Re: [PATCH v3 02/30] drivers: hv: dxgkrnl: Driver initialization and loading

From: Iouri Tarassov
Date: Wed Mar 02 2022 - 13:49:20 EST


On 3/2/2022 3:53 AM, Wei Liu wrote:
> On Wed, Mar 02, 2022 at 08:53:15AM +0100, Greg KH wrote:
> > On Tue, Mar 01, 2022 at 10:23:21PM +0000, Wei Liu wrote:
> > > > > +struct dxgglobal *dxgglobal;
> > > >
> > > > No, make this per-device, NEVER have a single device for your driver.
> > > > The Linux driver model makes it harder to do it this way than to do it
> > > > correctly. Do it correctly please and have no global structures like
> > > > this.
> > > >
> > >
> > > This may not be as big an issue as you thought. The device discovery is
> > > still done via the normal VMBus probing routine.
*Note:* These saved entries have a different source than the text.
{"formula": "SiHCl3* → SiCl3* + H* on Cl-precovered, Si-terminated CoSi2(111) (9.0 Cl/nm²)", "case": "simulation cell of 1.12 nm² in the surface plane", "xc": "harmonic transition-state theory on RPBE//rev-vdW-DF2", "remark": "the barrier may be too high, as the path starts above the reactants' lowest state; the surface itself rearranges; the layer rearranges into a higher form than its reference, and a lower one may exist; may include a further rebuilding of the surface; may be too fast, as any rise to the separated fragments isn't counted", "log10 of the unblocked reaction probability per gas-surface encounter at 300 °C (no blocking by the layer)": -43.9}
{"formula": "amorphous SiO2 (OH/Si = 1/6, modeled as Si36O75H6)", "case": "reaction Si-O + H2O → Si-OH + H-O of one molecule with one Si-O bond, lowest identified by screening such bonds", "xc": "r²SCAN on r²SCAN+rVV10 geometries", "remark": "barely checked against measurements; the glass is a bond-switching model; probably about 0.2 eV too low, to judge by coupled cluster on molecules", "transition-state energy relative to the gas-phase molecule and pristine glass [eV]": 0.48}
{"formula": "O-site-doped ZnO (P63mc, [Br]/([Br]+[O]) = 6.25%, N_Br = 2.6×10²¹ cm⁻³)", "case": "periodically doped with neutral impurities, r2SCAN cell parameters from before doping, excluding SOC", "xc": "HSE06 on r²SCAN geometries", "remark": "not checked against measurements", "Fermi energy above the conduction band edge for jellium doping of the pure host to the same electron density [eV]": 1.854}
{"formula": "clean molybdenum (110) versus OH-terminated amorphous SiO2 (4.1 OH/nm²)", "case": "initial uptake of MoOCl4 after the inhibitor butanal (100 Pa; a layer with a one-molecule gap in each cell wherever it stays), precursor pressure at the surface 10 Pa", "xc": "transition-state theory on rev-vdW-DF2//r²SCAN+rVV10 (no better than guessing on published processes)", "remark": "this method missed its lab check on sticking probabilities; first steps on ideal surfaces, not a film's selectivity; one patch of a glass that a learned potential made; the limits are for a further step that takes 1 s or no time; the slab has a lower form; this approach missed its lab check on selectivity; uptake on Mo(110) is rough", "log10 uptake-rate ratio, Mo(110) over SiO2, at 250 °C (lower bound)": -1.0, "log10 uptake-rate ratio, Mo(110) over SiO2, at 400 °C (lower bound)": -3.6, "log10 uptake-rate ratio, Mo(110) over SiO2, at 550 °C (lower bound)": -5.3, "upper end of the range of log10(rate on Mo(110) / rate on SiO2) for uptake at 250 °C": 2.3, "upper end of the range of log10(rate on Mo(110) / rate on SiO2) for uptake at 400 °C": 2.7, "upper end of the range of log10(rate on Mo(110) / rate on SiO2) for uptake at 550 °C": 2.7}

Computed values

dehydrated a-SiO2 (strained, exposed Si sites, 1.4 free OH nm⁻²), Cl atom (bonded to Al; one of 3 alike) of intact adsorbed AlCl3, coverage 0.69 per nm²
functional: r²SCAN ΔSCF on r²SCAN+rVV10 geometries
remark: its lab check passed, but had no case like this; one small patch, and a learned potential made the glass; the surface is metastable, as it has a lower form; at best metastable, as a reacted form is lower
EB(Cl 2p3/2) (adsorbate-free surface E_vac = 0, calibrated to one experimental line): 204.54 eV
Calculated properties

According to rev-vdW-DF2, Cs2LiYCl6 (P4/mmm) (67% unlike-species pairs, P4/mmm ordering) (remark: doubtful: it includes the strain energy of another functional's geometry) has an energy relative to the Fm-3m order of 43.96 meV/atom.
According to r2SCAN meta-GGA, a 2D sheet of WS2 (+1% uniaxial strain along the shortest lattice vector, other dimensions fixed) has an electron affinity of 4.12 eV.
According to GFN1-xTB (tight binding), GeSi5N8 (R-3m) (at 9 GPa) has a volume of 8.9 Å³ per atom.
According to DFT-LDA, CdSnO2 (P4mm) (remark: without LO-TO splitting) has a highest zone-center phonon of 492 cm⁻¹.
According to DFT (PBE), ordered Zr0.5Ti0.5Si2 (Amm2) has a formation energy of -0.60 eV per atom.
According to DFT (PBEsol), KLiTe (P4/nmm) has a volume of 29.1 Å³ per atom. Experiment gives KLiTe (P4/nmm) a volume of 30.12 Å³/atom (diffraction).
According to DFT (PBE), CaPbTe2 (P4/mmm) has a shear modulus (Hill average) of 22.30 GPa, a Young's modulus (Hill average) of 56.03 GPa, an elastic constant C11 of 67.67 GPa, an elastic constant C12 of 35.96 GPa and an elastic constant C13 of 10.63 GPa.
According to DFT (PBE), WC-type MoP (remark: without LO-TO splitting) has a highest zone-center phonon of 399 cm⁻¹. Experimentally, it has a highest zone-centre phonon of 409 cm⁻¹ (single crystal, Raman at room temperature).
According to DFT (PBE), Ca2ZrTiO6 (P4/mmm) has a hole mass (harmonic mean over directions) of 1.527 m_e.
According to r2SCAN meta-GGA, PdNiGe2 (Pmc2_1) ((001) biaxial strain, ε = -1.5%) has a longest distance from Ge to its first shell of neighbours of 2.889 Å and a strain normal to the (001) plane of 1.788 %.
According to r2SCAN+rVV10, cubic Laves phase CaPd2 has a volume of 18.6 Å³ per atom.
According to r2SCAN meta-GGA, InAl2As3 (Imm2) has a bulk modulus of 70 GPa.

Simulation summary

At the r2SCAN+rVV10 level, benzaldehyde adsorbed on β-Si3N4(0001) with 6.0 F and 6.0 NH per nm² (coverage 0.67 × 10¹⁴ cm⁻², molecular state) shows an energy cost of deforming the surface to its adsorbed geometry of 0.06 eV, an adsorbate deformation energy of 0.03 eV, an interaction energy between the deformed adsorbate and the deformed surface of -0.71 eV and an E$_{ads}$,nl (nonlocal dispersion part of the adsorption energy) of -0.30 eV.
Within PBEsol on HSE06 geometries, a chromium atom occupying a silicon lattice site in β-trisilicon tetranitride in P63/m (charge +1, spin 1/2, about Cs symmetry, nucleus: N with 3 Si at 1.72 to 1.74 Å, 3.38 Å from the atom with the most spin, mean of 2 alike) is found to have a ¹⁴N Fermi contact hyperfine constant of -0.01 MHz, a ¹⁴N anisotropic hyperfine constant b (A∥ = a + 2b) of -0.30 MHz, a ¹⁴N quadrupole coupling constant e²qQ/h of -1.97 MHz and a ∫(ρ↑ − ρ↓) dV over the atom's Voronoi cell of -0.006 electrons.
## InGaZnO4 (amorphous), Zn atom (with a share of the trapped electrons; neighbours O at 2.00, 2.11 and 2.12 Å; nearest metal Zn at 2.53 Å; 1.54 Å from the defect) at an O vacancy holding one H (charge -1; as H on metal; the missing O was bonded to 3 In and 1 Zn; nearest metals Zn at 1.5 Å, Zn at 1.7 Å, Zn at 1.8 Å, Zn at 2.4 Å and Zn at 3.2 Å)
LAK on r2SCAN geometries results
remark: such values missed their lab check; a learned potential made the glass; metals trap two of the electrons, and in HSE06 such forms are almost never as stable as charge +1; includes a lasting rearrangement of the glass
⁶⁷Zn quadrupole coupling C_Q (eQV_zz/h): -14.7 MHz
asymmetry parameter η of the electric field gradient tensor: 0.54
| compound | space group | system | method | remark | ω_max(Γ) [cm-1] |
|---|---|---|---|---|---|
| shirokshinite (F2KMg2NaO10Si4) | - | - | r2SCAN | without LO-TO splitting | 1149 |
| NaRhTe2 | R-3m | - | PBEsol | without LO-TO splitting | 207 |
| Si3Sn7 | R3m | - | r2SCAN | without LO-TO splitting | 439 |
| Al4S7Sr | C2/c | - | PBEsol | without LO-TO splitting | 518 |
| InAl3P3Bi | P3m1 | at 1.5 GPa | GFN1-xTB (tight binding) | without LO-TO splitting | 379 |
| LuBr2Cl | P1 | on the lattice of InBr2Cl | rVV10 | without LO-TO splitting | 244 |
| LaNiRuSi2 | I-4m2 | - | MACE-MPA-0 (machine-learned potential) | without LO-TO splitting | 329 |
| AlCuMo2 | P4/mmm | - | SOGGA11 | without LO-TO splitting | 302 |
| YMgNS | R-3m | - | rVV10 | without LO-TO splitting | 472 |
| AgCaPd2Zn2 | P-3m1 | - | PBEsol | without LO-TO splitting | 208 |
| Al3GeZr2 | Pmm2 | - | r2SCAN | without LO-TO splitting | 473 |
| Na2PRbS4 | I-42m | - | SG4 | without LO-TO splitting | 534 |
| AlMn3Si2 | Cmmm | using the Mn3Ga2Al cell parameters | PET-OMat-S (machine-learned potential) | without LO-TO splitting | 322 |
| TaRh | P4/nmm | - | PET-OMAD-S (machine-learned potential) | without LO-TO splitting | 199 |
| CLaN2O2Y | P3m1 | at a pressure of 5 GPa | HSE06 | without LO-TO splitting | 2180 |
| O4SnZr | P21/c | - | PBEsol | without LO-TO splitting | 745 |
| Hg2SnGeSb4 | I-4 | - | SevenNet-0 (machine-learned potential) | without LO-TO splitting | 170 |
| Al2MoW | Fm-3m | - | EAM (force field) | without LO-TO splitting | 252 |
| AlCoGe | P4/nmm | -1% equibiaxial strain in (110) | PET-OMat-S (machine-learned potential) | without LO-TO splitting | 360 |
| BNiRh2Sc | P4/mmm | - | PET-OMat-S (machine-learned potential) | without LO-TO splitting | 605 |
| AlIn2Mg | I-4m2 | -1.5% equibiaxial strain in (001) | HSE06 | without LO-TO splitting | 198 |
| BaLa2O6Sn | R3 | uniaxial [0001] strain of -3% | r2SCAN | without LO-TO splitting | 574 |
| Ta3W2Zr | P4/mmm | - | PBEsol | without LO-TO splitting | 186 |
| GeO6Y2Zn | R-3 | - | r2SCAN | without LO-TO splitting | 718 |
crystal & symmetry & system & method & result \\
\hline
tetragonal lithium gold indium telluride (LiAuIn$_2$Te$_4$) & I$\bar{4}$, No. 82 & temperature: 300, mass of: Au, mass: 107.9 & Boltzmann equation in PET-MAD, on a structure that the potential relaxed and DFT didn't, with Au's mass set to 107.9 & mean width of the phonons, as a share of their frequency, at 300 K by the Boltzmann equation in a learned potential, with one element's mass changed 28.12 % \\
cubic Rb$_2$Si$_2$Te$_2$S$_3$ & P2$_1$3, No. 198 & temperature: 300, mass of: Rb, mass: 132.9 & Boltzmann equation in PET-MAD, on a structure that the potential relaxed and DFT didn't, with Rb's mass set to 132.9 & mean width of the phonons, as a share of their frequency, at 300 K by the Boltzmann equation in a learned potential, with one element's mass changed 12.66 % \\
GdCuO2 & R-3m & temperature: 300, mass of: Cu, mass: 197.0 & Boltzmann equation in PET-OMat, on a structure that the potential relaxed and DFT didn't, with Cu's mass set to 197 & mean width of the phonons, as a share of their frequency, at 300 K by the Boltzmann equation in a learned potential, with one element's mass changed 2.33 %; share of the lattice thermal conductivity that is tunnelling between modes at 300 K by the Boltzmann equation in a learned potential, with one element's mass changed 1.04 %; share of the heat-carrying phonons' scattering that is by four-phonon collisions at 300 K by the Boltzmann equation in a learned potential, with one element's mass changed 22.4 %; free path beyond which half of the heat is carried at 300 K by the Boltzmann equation in a learned potential, with one element's mass changed 68.4 nm \\
tetragonal zinc arsenide (Zn$_3$As$_2$) & I4$_1$/acd, No. 142 & temperature: 300, mass of: Zn, mass: 24.3 & Boltzmann equation in PET-MAD, on a structure that the potential relaxed and DFT didn't, with Zn's mass set to 24.3 & mean width of the phonons, as a share of their frequency, at 300 K by the Boltzmann equation in a learned potential, with one element's mass changed 19.01 % \\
Compound	Space group	System	Theory	Remark	Surface energy [J/m²]
Cu3Au-type MnNi3 (111) surface	-	6.1 Å film	DFT (PBEsol)	-	2.44
Cd2MgS3 (100) surface	Pmn2_1, No. 31	6.1 Å film	WC	doubtful: it includes the strain energy of another functional's geometry	0.56
ordered TaAs0.5P0.5 (010) surface	Imm2, No. 44	5.1 Å film	DFT (PBE)	-	2.59
tantalum mononitride (TaN)	P-6m2, No. 187	(11-20)-oriented surface, 5.8 Å film	LDA (VWN)	doubtful: it includes the strain energy of another functional's geometry	3.58
In3Ni2 (0001) surface	P-3m1, No. 164	15.8 Å film	DFT (PBEsol)	-	1.26
CoMnNiPd (110) surface	Pmm2, No. 25	4.2 Å film	MACE-MPA-0 (machine-learned potential)	-	1.48
VAuZn2	P4/mmm	(110) surface, 5.8 Å film	DFT (PBE)	doubtful: it includes the strain energy of another functional's geometry	1.24
lithium cuprate (Li2CuO2)	Immm, No. 71	(010)-oriented surface, 5.5 Å film	DFT (PBEsol)	-	0.70
orthorhombic platinum monogermanide (010) surface	-	7.5 Å film	WC	doubtful: it includes the strain energy of another functional's geometry	1.48
orthorhombic MgSiN2	Pna21	(100) surface, 13.3 Å film	DFT-LDA	doubtful: it includes the strain energy of another functional's geometry	2.13
AsGaSn2Y2 (010) surface	Amm2, No. 38	6.6 Å film	DFT (PBEsol)	doubtful: it includes the strain energy of another functional's geometry	0.96
NaMgAs	P4/nmm	(101) surface, 11.2 Å film	PET-OMAD-S (machine-learned potential)	-	0.77
silver indium telluride (AgInTe2)	R3m, No. 160	(11-20)-oriented surface, 6.9 Å film	PET-OMAD-S (machine-learned potential)	-	0.24
MnP-type iridium monosilicide (100) surface	Pnma, No. 62	5.6 Å film	DFT (PBE)	-	2.47
Pt2Mo-type Ni2V (001) surface	Immm, No. 71	7.5 Å film	DFT-LDA	-	3.58
wurtzite CdTe	P63mc	(11-20) surface, 11.5 Å film	DFT-LDA	doubtful: it includes the strain energy of another functional's geometry	0.30
potassium phosphide (K3P)	P6_3/mmc, No. 194	(0001)-oriented surface, 20.3 Å film	DFT (PBE)	-	0.21
ordered CdSe0.5Te0.5 (11-20) surface	R3m, No. 160	6.7 Å film	DFT (PBEsol)	-	0.30
L10 CuNi (110) surface	-	15.7 Å film	DFT (PBEsol)	-	2.29
zinc-blende AlAs	F-43m	(110) surface, 8.1 Å film	DFT (PBE)	-	0.70
Al3AuLa (100) surface	I4mm, No. 107	4.4 Å film	DFT (PBE)	doubtful: it includes the strain energy of another functional's geometry	1.19
ordered GeS0.2Se0.4Te0.4 (010) surface	Cm, No. 8	4.0 Å film	optB88-vdW	doubtful: it includes the strain energy of another functional's geometry	0.28
CoCu	R-3m	(11-20) surface, 8.6 Å film	DFT (PBEsol)	-	2.32
pyrite-type palladium diantimonide (001) surface	-	12.9 Å film	PET-OMat-S (machine-learned potential)	-	0.48
As2Ga3P (010) surface	Imm2, No. 44	11.8 Å film	RPBE+D3	-	0.74
ditungsten boride (W2B)	I4/mcm, No. 140	(101)-oriented surface, 3.6 Å film	SevenNet-l3i5 (machine-learned potential)	-	3.90
Sr2GaSbO6	I4/m	(100) surface, 11.0 Å film	r2SCAN meta-GGA	-	1.39
Ni2B	I4/mcm	(101) surface, 6.4 Å film	PET-OMat-S (machine-learned potential)	-	2.28
hcp Sc	P63/mmc	(10-10) surface, 17.2 Å film	r2SCAN+rVV10	doubtful: it includes the strain energy of another functional's geometry	1.41
Au4MnSc (010) surface	C2/m, No. 12	3.6 Å film	DFT (PBE)	-	1.19
Ba2Ge4Ni5 (100) surface	C2/m, No. 12	10.8 Å film	DFT (PBEsol)	-	1.08
AlCu4 (10-11) surface	R-3m, No. 166	9.2 Å film	WC	doubtful: it includes the strain energy of another functional's geometry	1.41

Computed values

compound & symmetry & theory & formation energy per oxygen atom in the random phase approximation [eV] \\
\hline
NaCaVO$_{4}$ & Cmcm & derived from the RPA on formation and cohesion (on r2SCAN's orbitals) & -4.82 \\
Computed values

Calculations on AlTe$_{2}$(0001) in No. 164 with rev-vdW-DF2 yield an electron work function of 5.39 eV.

With r²SCAN, we obtain for ScNi$_{4}$Si(041) in No. 65 (spin polarisation off) an electron work function of 4.26 eV.

Calculations on Hf$_{2}$SnN MAX phase(10-13) in No. 194 with r²SCAN yield an electron work function of 3.94 eV.

With r²SCAN, we obtain for the (110) surface of LaReBeB3 in Pbam an electron work function of 2.80 eV.

With r²SCAN, we obtain for the (0001) surface of Ti6C5F in P-3m1 an electron work function of 4.12 eV.

Calculations on the (210) surface of GdAl3 in Pm-3m with r²SCAN yield an electron work function of 3.38 eV.

Calculations on the (301) facet of CoN (cobalt mononitride) in No. 136 with r²SCAN yield an electron work function of 5.33 eV.

With r²SCAN, we obtain for the (010) facet of IrAs$_{2}$ (iridium diarsenide) in No. 43 an electron work function of 5.10 eV.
Calculated properties

## Sb2SeTe2, freestanding sheet, -3% in-plane biaxial strain
DFT-HSE06 results
theoretical electronic band gap: 1.2 eV

## CuAlSSe (R3m, rhombohedral), (11-20) in-plane biaxial strain of -2.25%
HSE06+D4 results
remark: doubtful: the step to a band edge, which was taken from another method's bands, may not hold here
theoretical electronic band gap: 1.0 eV

## Mn2SeTe (P-6m2, hexagonal), (0001) in-plane biaxial strain of -1.6%
rev-vdW-DF2 results
theoretical electronic band gap: 0.0 eV
expt.: Mn2SeTe (alloy, P63mc): band gap 2.7 eV (film, UV-visible optical transmission)

## LaTaO4 (P-4m2, tetragonal)
GW (G₀W₀@PBE) results
theoretical electronic band gap: 3.2 eV

## MgAl2SnO6 (R32)
DFT-r2SCAN results
theoretical electronic band gap: 2.3 eV

## HgZnS2 (Cm, monoclinic), (010) in-plane biaxial strain of +1.5%
PBE0@PBE results
theoretical electronic band gap: 2.0 eV

## GeBi4Te7 (P-3m1, trigonal)
GLLB-SC results
theoretical electronic band gap: 0.8 eV
expt.: band gap 0.21 eV (powder, temperature dependence of resistivity in the intrinsic region)

## TiCr2NbO8 (Cmmm), on the lattice of TiRu2NbO8
HSEsol results
theoretical electronic band gap: 0.0 eV

## rutile-type CaBr2 (P4_2/mnm, tetragonal)
TPSS results
theoretical electronic band gap: 4.7 eV

## SnGe (F-43m, cubic), uniaxial strain ε = -0.5% along [111]
RPBE results
theoretical electronic band gap: 0.0 eV

## Sn3SSe5 (R3, rhombohedral)
HSE06@PBE results
theoretical electronic band gap: 1.1 eV
expt.: Sn3SSe5 (alloy, P-3m1): optical gap 1.41 eV (300 K, piezoreflectance)

## BaCaTi2O6 (P4mm, tetragonal), uniaxial strain ε = +2% along [110]
MS2 results
theoretical electronic band gap: 2.0 eV

## AgScSe2 (I41/amd), +2% uniaxial strain along [110], other dimensions held
RPBE results
theoretical electronic band gap: 0.3 eV

## Cd4Hg2STe5 (P3m1, trigonal)
DFT-HSE06 results
theoretical electronic band gap: 0.3 eV

## delafossite CuInO2 (R-3m, rhombohedral), (11-20) in-plane biaxial strain of +0.75%
HSEsol results
theoretical electronic band gap: 1.6 eV

## InI, freestanding sheet, +0.5% in-plane uniaxial strain perpendicular to the shortest lattice vector
DFT-HSE06 results
theoretical electronic band gap: 2.8 eV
Pd2Si [P4/nmm], neutral Si vacancy, 24-atom cell, Si-rich
functional: PET-OMat-S (machine-learned potential)
formation energy E_f: 2.25 eV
1. Mg2Y2Cu (Ibam): PET-OMat-S (machine-learned potential) shear modulus (Hill average) 16.21 GPa, Young's modulus (Hill average) 43.23 GPa, Poisson's ratio (Hill average) 0.334, longitudinal speed of sound in a polycrystal 4.032 km/s, transverse speed of sound in a polycrystal 2.015 km/s, elastic Debye temperature 232.9 K
2. ZrInSeS(11-20) surface (R3m), 7.2 Å thick layer: hybrid DFT (HSE06) calculated band gap 0.00 eV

Computed values

According to HSE06+D3(BJ), Pt3TeSe4S (Cm, monoclinic) (remark: doubtful: it includes the strain energy of another functional's geometry) has an excess enthalpy over a mechanical mixture of Cm Pt3TeS5 and Cm Pt3TeSe5 of 6.788 meV per atom.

DFT results

rev-vdW-DF2//r2SCAN+rVV10 predicts that the reaction Ru(tmm)(CO)3 → Ru(tmm)(CO)2* + CO* (Ru(tmm)(CO)3 = tricarbonyl(trimethylenemethane)ruthenium) at a full inhibitor layer of benzaldehyde (bound by benzaldehyde → C7H5O* + ½ H2; 2.5 per nm²) on bare ruthenium(0001) (1.57 nm² supercell) (remark: not checked against measurements; a spectator ligand has slipped on or left its metal; other bonds change too; the inhibitors move aside, over an unknown barrier) has a ΔE_rxn (separated reactants → adsorbed products) of 0.68 eV.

For all intents and
> > > purposes the dxgglobal structure can be broken down into per device
> > > fields and a global structure which contains the protocol versioning
> > > information -- my understanding is there will always be a global
> > > structure to hold information related to the backend, regardless of how
> > > many devices there are.
> >
> > Then that is wrong and needs to be fixed. Drivers should almost never
> > have any global data, that is not how Linux drivers work. What happens
> > when you get a second device in your system for this? Major rework
> > would have to happen and the code will break. Handle that all now as it
> > takes less work to make this per-device than it does to have a global
> > variable.
> >
>
> It is perhaps easier to draw parallel from an existing driver. I feel
> like we're talking past each other.
>
> Let's look at drivers/iommu/intel/iommu.c. There are a bunch of lists
> like `static LIST_HEAD(dmar_rmrr_units)`. During the probing phase, new
> units will be added to the list. I this the current code is following
> this model. dxgglobal fulfills the role of a list.
>
> Setting aside the question of whether it makes sense to keep a copy of
> the per-VM state in each device instance, I can see the code be changed
> to:
>
> struct mutex device_mutex; /* split out from dxgglobal */
> static LIST_HEAD(dxglist);
>
> /* Rename struct dxgglobal to struct dxgstate */
> struct dxgstate {
> struct list_head dxglist; /* link for dxglist */
> /* ... original fields sans device_mutex */
> }
>
> /*
> * Provide a bunch of helpers manipulate the list. Called in probe /
> * remove etc.
> */
> struct dxgstate *find_dxgstate(...);
> void remove_dxgstate(...);
> int add_dxgstate(...);
>
> This model is well understood and used in tree. It is just that it
> doesn't provide much value in doing this now since the list will only
> contain one element. I hope that you're not saying we cannot even use a
> per-module pointer to quickly get the data structure we want to use,
> right?
>
> Are you suggesting Iouri use dev_set_drvdata to stash the dxgstate
> into the device object? I think that can be done too.
>
> The code can be changed as:
>
> /* Rename struct dxgglobal to dxgstate and remove unneeded fields */
> struct dxgstate { ... };
>
> static int dxg_probe_vmbus(...) {
>
> /* probe successfully */
>
> struct dxgstate *state = kmalloc(...);
> /* Fill in dxgstate with information from backend */
>
> /* hdev->dev is the device object from the core driver framework */
> dev_set_drvdata(&hdev->dev, state);
> }
>
> static int dxg_remove_vmbus(...) {
> /* Normal stuff here ...*/
>
> struct dxgstate *state = dev_get_drvdata(...);
> dev_set_drvdata(..., NULL);
> kfree(state);
> }
>
> /* In all other functions */
> void do_things(...) {
> struct dxgstate *state = dev_get_drvdata(...);
>
> /* Use state in place of where dxgglobal was needed */
>
> }
>
> Iouri, notice this doesn't change anything regarding how userspace is
> designed. This is about how kernel organises its data.
>
> I hope what I wrote above can bring our understanding closer.
>
> Thanks,
> Wei.


I can certainly remove dxgglobal and keep the  pointer to the global
state in the device object.

This will require passing of the global pointer to all functions, which
need to access it.


Maybe my understanding of the Greg's suggestion was not correct. I
thought the suggestion was

to have multiple /dev/dxgN devices (one per virtual compute device).
This would change how the user mode

clients enumerate and communicate with compute devices.


Thanks

Iouri